How automation can help us to challenge gender assumptions and stereotypes

Amy Wright, Head of Strategy at Automated Creative, looks at what her team has learned from large-scale analysis of data across global campaigns.


Decades of advances in women’s rights are being rolled back. The United Nations Secretary General António Guterres has warned that the world is hundreds of years from achieving gender equality. Women and girls have been “erased from public life” in Afghanistan and sexual and reproductive rights are in peril on a large scale.


Against all this, the fact that men outnumber women by two to one in the tech industry – and by five to one in the field of artificial intelligence – might seem like (comparatively) minor problems. Problems to fix, of course, but maybe not the first ones on the list.

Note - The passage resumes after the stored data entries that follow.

crystal & symmetry & case & method & remark & result \\
\hline
beta-Si3N4 & P63/m & As on Si's site, charge +1, atom: N with 2 Si at 1.76 Å and 1 As at 1.78 Å, 1.8 Å from the defect & PBEsol ΔSCF on r2SCAN geometries & such values missed their lab check & ΔE$_{B}$(N 1s) relative to the same site in the perfect lattice 1.24 eV; N 1s binding energy minus its site-averaged value in the defect-free lattice 1.34 eV \\
amorphous HfO2 with 6.7 OH per nm² & - & H2O adsorbed on a full inhibitor layer of 3-hexyne (bound by hexyne + H* → C6H11*; 2.5 per nm²), 1.19 nm² cell & rev-vdW-DF2//r2SCAN+rVV10 & r2SCAN+rVV10 missed its lab check on layers' densities and losses; one patch of a glass that a learned potential made & molecular E$_{ads}$, negative for exothermic adsorption -0.90 eV \\
intact In–O bond close to the interface between amorphous SiO$_{2}$ and the amorphous InGaZnO$_{4}$ beneath it (model 2) & - & 0.4 Å into the amorphous SiO2 from interface 1, total charge 0, reaction: In-O + H2O → In-OH + H-O & DFT-r2SCAN & one path at one site in one model; the bonds that change differ from those named; an end point may not be fully relaxed; the path dips below its end; the start differs between HSE06 and r2SCAN; only H's modes are counted, with one too many at the saddle; not checked against measurements & change in forward barrier height due to zero-point energy, for hydrogen -0.024 eV; zero-point vibrational energy (ZPVE) correction to the forward barrier height, deuterium case -0.017 eV; ZPE correction to the reverse activation energy (H) -0.022 eV; zero-point shift of the backward barrier, ²H -0.016 eV; reaction-energy shift from zero-point motion for ¹H -0.002 eV; zero-point energy correction to the reaction energy, with deuterium -0.001 eV \\
hydroxylated anatase TiO2(001), with 4.7 terminal OH per nm² & - & N atom (in C5H16NSi, which has no bond to the surface; bonded to H, 2 C and Si; donating an H bond to O) of reacted SiMe3(NMe2) (turned into C5H16NSi (with H from the slab, with no bond to the surface)), coverage 0.78 per nm² & r2SCAN ΔSCF on r2SCAN+rVV10 geometries & not checked against measurements; the real surface's full reconstruction is left out; other products may be lower & N 1s core-level shift relative to N bonded to 2 C and one Si in gas-phase SiMe3(NMe2) 2.87 eV; ΔBE_initial(N 1s) vs. N bonded to 2 C and Si in SiMe3(NMe2)(g) 3.94 eV; N 1s final-state shift relative to N bonded to 2 C and Si in gas-phase DMATMS -1.07 eV \\
NH$_{3}$ adsorbed on the N-terminated (10$\bar{1}$1) surface of ε-TaN & - & - & rev-vdW-DF2 & - & shortest N–Ta bond length between adsorbate and surface 2.28 angstrom; longest intra-adsorbate N-H bond length 1.03 angstrom \\
zinc blende Al0.67Sc0.33N with Gd on 8.33% of the cation sites & - & stress-free, one quasi-random Al28Sc16Gd4N48 cell & DFT (LDA) & not checked against measurements & energy difference from the wurtzite phase, E − E$_{wurtzite}$ 129.0 meV per formula unit \\
bare ruthenium(0001) & - & reaction HfCp(NMe2)3 → C11H22HfN3* + H* (by C-H scission; HfCp(NMe2)3 = (cyclopentadienyl)tris(dimethylamido)hafnium) at a full inhibitor layer of 1,2,4-triazole (bound by triazole → C2H3N3*; 3.8 per nm²), less one molecule per cell,, supercell area 1.57 nm², p$_{gas}$ = 10 Pa & transition-state theory on r2SCAN+rVV10 & not checked against measurements; with estimated vibrations & log₁₀ of the Arrhenius prefactor for the surface reaction starting from the adsorbed state, in s⁻¹, at 250 °C 8.4; log10(k/s⁻¹) from the adsorbed state at 250 °C 2.1 \\
amorphous InGaZnO4 with 6.9 OH per nm² & - & O atom (in HMoO3; bonded to Mo; accepting an H bond from O) of the adsorbed product of the step O-MoO2Cl* + H2O → O-MoO2(OH)* + HCl (earlier: MoO2Cl2 binds at O-H and loses Cl as HCl), coverage 0.86 per nm² & PBEsol ΔSCF on r2SCAN+rVV10 geometries & its lab check passed, but had no case like this; one small patch, and a learned potential made the glass; the surface is metastable, as it has a lower form; the product may have lower forms & E$_{B}$(O 1s) (adsorbate-free surface E$_{vac}$ = 0, calibrated to one experimental line) 536.03 eV; XPS chemical shift of O 1s from the substrate component 1.39 eV \\
gas-phase dissociative electron attachment e⁻ + SiEt(NMe2)3 → SiEt(NMe2)2⁻ + NMe2 & - & - & ωB97M-V//ωB97X-D3(BJ) & not checked against measurements & thermochemical threshold at 0 K 3.18 eV \\
homogeneous gas reaction in which SiCl(CH3)3 and AlCl3 swap ligands to yield SiCl2(CH3)2 and Al(CH3)Cl2 & - & - & transition-state theory with Eckart tunneling on ωB97M-V//ωB97X-D3(BJ) & not checked against measurements & log10 per-collision reaction probability (HPL, 100 °C) -23.5; log10 per-collision reaction probability (HPL, 200 °C) -19.8; log10 per-collision reaction probability (HPL, 300 °C) -17.4; log10 per-collision reaction probability (HPL, 400 °C) -15.6 \\
H at the coincidence interface of Ir(111) with N-terminated TiN(111) & - & one solute atom per 1.02 nm², matched at 16:13 surface cells, rotated by 13.9°, TiN strained by 0.8% and 0.8% & DFT-r2SCAN & not checked against measurements; an idealized interface, with no sites tried inside the TiN & segregation energy at the most stable site, relative to an interstitial site in bulk Ir (negative = favorable segregation) -1.16 eV \\
gaseous SbH2Et⁺ & - & doublet, cation of: ethyldihydridoantimony & ωB97X-D3(BJ) & - & antimony–hydrogen distance (centre to ligand) 1.677 angstrom; antimony–carbon distance (centre to ligand) 2.133 angstrom; C–Sb–H angle 109 °; angle H-Sb-H 104 ° \\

Computed values

Calculations on a neutral platinum antisite on the tellurium site (site 1 of 2) in Pt4SSe5Te2 [P1] (24-atom cell) with rVV10 yield a D(E) averaged from about 0.4 eV below to about 0.4 eV above EF of 0.297 states/eV per atom.
Calculations on the (311) MoV surface [Fd-3m] (11.0 Å film) with PBEsol yield a surface energy σ of 3.44 J/m^2.
With HSE06, we obtain for tin-site aluminum in ordered Sn0.125Si0.875 [P21/m] (1 in 8) a D(E) averaged from about 0.4 eV below to about 0.4 eV above EF of 0.099 states/eV per atom.
With r2SCAN+rVV10, we obtain for nitrogen-site sulfur (site 7 of 7) in V3Zr4N7 [R3m] (4.76% S) (remark: doubtful: the cells may be in different spin or electronic states, so their differences needn't come from the stated change) a D(E) averaged from about 0.4 eV below to about 0.4 eV above EF of 0.494 states/eV per atom and a total spin moment ms of the cell of 15.85 μ_B.
With PBEsol, we obtain for Pb substituting for Ga in TaV2Ga [P4/mmm] (1 in 8) a substitution energy E_sub of 1.75 eV.
With r2SCAN, we obtain for Al2Au2U [Cmme] (remark: not the ground state) a D(E) averaged from about 0.2 eV below to about 0.2 eV above EF of 0.734 states/eV per atom, a spin polarization around the Fermi energy of 32.75 % and a largest local spin magnetic moment μ_spin of 2.691 μ_B.
Calculations on boron-site gallium in RuB2 [Pmmn] (1 in 16) with r2SCAN yield an a-axis lattice constant of 2.948 Å, a cell length b of 4.701 Å, a unit cell dimension c of 4.078 Å and a lattice volume change on a per-atom basis of 4.912 %.
Experiment gives MgO2 (Pa-3) an optical gap of 4.41 eV (nanostructure, UV-Vis absorption). With r2SCAN, we obtain for magnesium-site silicon in cubic MgO2 (1 in 8) a calculated largest eigenvalue gap in the neighborhood of the Fermi level of 2.439 eV and a calculated HOMO-LUMO gap of 2.439 eV.
With HSE06, we obtain for the (110) HfTe4 surface [P4/mcc] (9.2 Å film) (remark: doubtful: it includes the strain energy of another functional's geometry) a surface energy σ of 0.03 J/m^2.
Calculations on Pb4Sr4S4Te3Se [R3m] with AM05 (remark: doubtful: it includes the strain energy of another functional's geometry) yield a formation enthalpy of -1.15 eV atom⁻¹.
Calculations on aluminum-site manganese in AlCuTe2 [I-42d] (1 in 10) with r2SCAN (remark: doubtful) yield a substitution energy E_sub of 0.37 eV.
With HSE06, we obtain for titanium-site zirconium in Ni2TiTe3 [P21/m] (1 in 4) (remark: doubtful: it includes the strain energy of another functional's geometry) a substitution energy E_sub of -0.46 eV.
With PBEsol, we obtain for Ga4Ba [I4/mmm] a formation enthalpy of -0.49 eV atom⁻¹.
Calculations on platinum-site silver in NiPtHf2Si2 [R3m] (1 in 4) with r2SCAN+rVV10+SOC yield a substitution energy E_sub of 3.61 eV.
Calculations on Al2B4PAs5 [Cm] with r2SCAN yield a calculated largest eigenvalue gap in the neighborhood of the Fermi level of 0.781 eV and a calculated HOMO-LUMO gap of 0.781 eV.
Calculations on the (010) Ga4InAsSb4 surface [Cm] (4.3 Å film) with HISS yield a valence band maximum below the vacuum level of 5.47 eV.
Calculations on niobium-site yttrium in NbS [P3m1] (1 in 18) with GFN1-xTB (tight binding) yield a D(E) averaged from about 0.4 eV below to about 0.4 eV above EF of 1.648 states/eV per atom.
Calculations on the (110) La5P4S surface [I4/mmm] (11.9 Å film) with PBEsol yield a surface energy σ of 0.69 J/m^2.
Calculations on the (11-20) Ni3Co surface [R-3m] (6.1 Å film) with EAM (force field) yield a surface energy σ of 2.12 J/m^2.
Calculations on a neutral tantalum monovacancy in Nb6Ta2Ti [C2/m] (36-atom cell) with HSE06 yield a D(E) averaged from about 0.4 eV below to about 0.4 eV above EF of 1.102 states/eV per atom.
Calculations on a neutral Se vacancy in HfSe [P63/mmc] (36-atom cell, Se-rich) with MACE-MPA-0 (machine-learned potential) yield a formation energy E_f of 3.27 eV.
Calculations on AlAu6Ag2 [Immm] with EAM (force field) yield a GH of 30.32 GPa, an isotropic Young's modulus in the Voigt–Reuss–Hill (VRH) scheme of 84.94 GPa, a largest normal-mode wavenumber at the simulation cell's Brillouin-zone center of 226.5 cm^-1, a Poisson's ratio (Voigt–Reuss–Hill average) of 0.401, a polycrystalline longitudinal elastic wave velocity vl of 3.426 km/s and an aggregate shear-wave velocity VS of 1.393 km/s.
Calculations on the (110) surface of Sr2MgAg [P4/mmm] (5.5 Å film) with PBEsol yield a surface energy σ of 0.48 J/m^2.
Calculations on AlPd5Y [P4/mmm] with r2SCAN yield an a-axis lattice constant of 4.082 Å and a unit cell dimension c of 7.044 Å.
Experiment gives WMn3O6 (Ni3TeO6-type, R3) an ordered moment of 4.4 μB (for Mn, 5 K, neutron powder diffraction). Calculations on WMn3O6 [R-3] with PBEsol (remark: not the ground state) yield a largest local spin magnetic moment μ_spin of 4.094 μ_B.
With HSEsol, we obtain for a neutral titanium self-interstitial in CuTi4Si4 [C2/m] (27-atom cell) a D(E) averaged from about 0.4 eV below to about 0.4 eV above EF of 0.361 states/eV per atom.
With PBEsol, we obtain for the (100) RaI4 surface [P-1] (5.8 Å film) a surface energy σ of 0.13 J/m^2.
With PBEsol, we obtain for Al5In [P2/m] (remark: doubtful) a D(E) averaged from about 0.4 eV below to about 0.4 eV above EF of 0.370 states/eV per atom.
With HSE06, we obtain for tantalum-site tin (next to 5 Pd and 9 Ta) in Pd2Ta5 [I4/mmm] (1 in 25) a D(E) averaged from about 0.4 eV below to about 0.4 eV above EF of 0.668 states/eV per atom.
When Bi2Te2Se (kawazulite, rhombohedral tetradymite-type, R-3m) is measured, the band gap is 0.3 eV (single crystal, 295 K, infrared reflectance with Kramers-Kronig analysis). Calculations on Bi2Te2Se [P21/m] with PBEsol yield a calculated band gap of 0.28 eV.
With HSE03, we obtain for the (110) Zr8N2O3 surface [C2/m] (11.0 Å film) (remark: doubtful: it includes the strain energy of another functional's geometry) a surface energy σ of 2.06 J/m^2.
With PBEsol, we obtain for the (001) NiYMg2 surface [Cmcm] (12.3 Å film) a D(E) averaged from about 0.2 eV below to about 0.2 eV above EF of 0.577 states/eV per atom.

And yet, with the passing of another International Women’s Day, we need to remind ourselves of the immense potential of digital transformation to accelerate gender equality and women’s empowerment, and of the risks of amplifying existing patterns of inequality if we follow outdated patterns of thinking.


This is something we rediscover daily in our work. As we explore consumers’ strongest emotional triggers in advertising creative, we create hundreds of new ads at speed and scale, using data, automation and human creativity. In this way, we help brands understand what their customers are really passionate about and provide them with deep and rich insights into which strategies, visuals and messaging they might use. 


Our automation tech analyses and tests thousands of unique creative display formats, and our results include a gender split. And very often, what we discover is not what you would expect.


We love busting myths. For instance, working with our client, global consumer goods company Reckitt, we uncovered data that showed surprising and gender-norm-challenging results on behalf of infant formula brand Enfamil.


The forward-thinking team at Reckitt was on a mission to shift business to a consumer-first model, seeking partners and processes that would dramatically improve content, relevance and performance. So we used automation to improve ad performance and provide consumer insights that could challenge existing ways of thinking and, in turn, improve marketing performance.


Our work with this client led to particularly strong examples of the need to challenge the status quo; including assumptions around gender. As we tested ad creatives, drilling down into visual and emotional triggers, tone of voice and format, for instance, we proved even ourselves wrong.


By way of example, we found that images of dads work better for Enfamil than mums when it comes to impactful creative – leading to a dramatic increase in conversion. Previously, there had been a general assumption that there was no need to include dads in the marketing collateral – who needs dads? – but this assumption had never been tested and, in practice, it was wrong.


This is just one example of the way technology can challenge our thinking, which, in advertising, has very often been conditioned by the fallible instincts, the gut feel, of creatives and strategists. Among the things we found was that groups respond very differently in English-speaking versus French-speaking regions of Canada – the former are far more inclined towards rewards and discounts, it transpires. Whose gut feeling tipped them off about that one?


Clearly, AI-driven marketing, driven by the latest technologies, can allow us to rethink our approaches and champion new ways of doing things. The other benefit of scaling creative volume with automation is that we can explore themes that would be lost on the cutting room floor if a brand was only running one big bet. We can show greater diversity and range, and champion more marginalised groups with their own tailored messaging and approach, learning more about their unique wants and needs – as well as bringing diversity into the mainstream. And very often, consumer insights, efficiency and effectiveness go hand in hand.


Meanwhile, data never stops. Ongoing analysis allows us – daily, if not in real time – to stumble on totally new insights that can be transformational. 


Fortunately, Reckitt’s decision to use automated ads to power digital advertising performance and to remove assumptions and bias is not a lone success story. The tech exists today to report back on every component of an ad. Automation and human creativity, working together, can enable a smarter way to target and communicate effectively – anonymised and privacy-compliant, but generating myriad unexplored creative opportunities.


Crucially, it can also help us shift ingrained bias and misconception. There is no better time to have celebrated that than around International Women’s Day.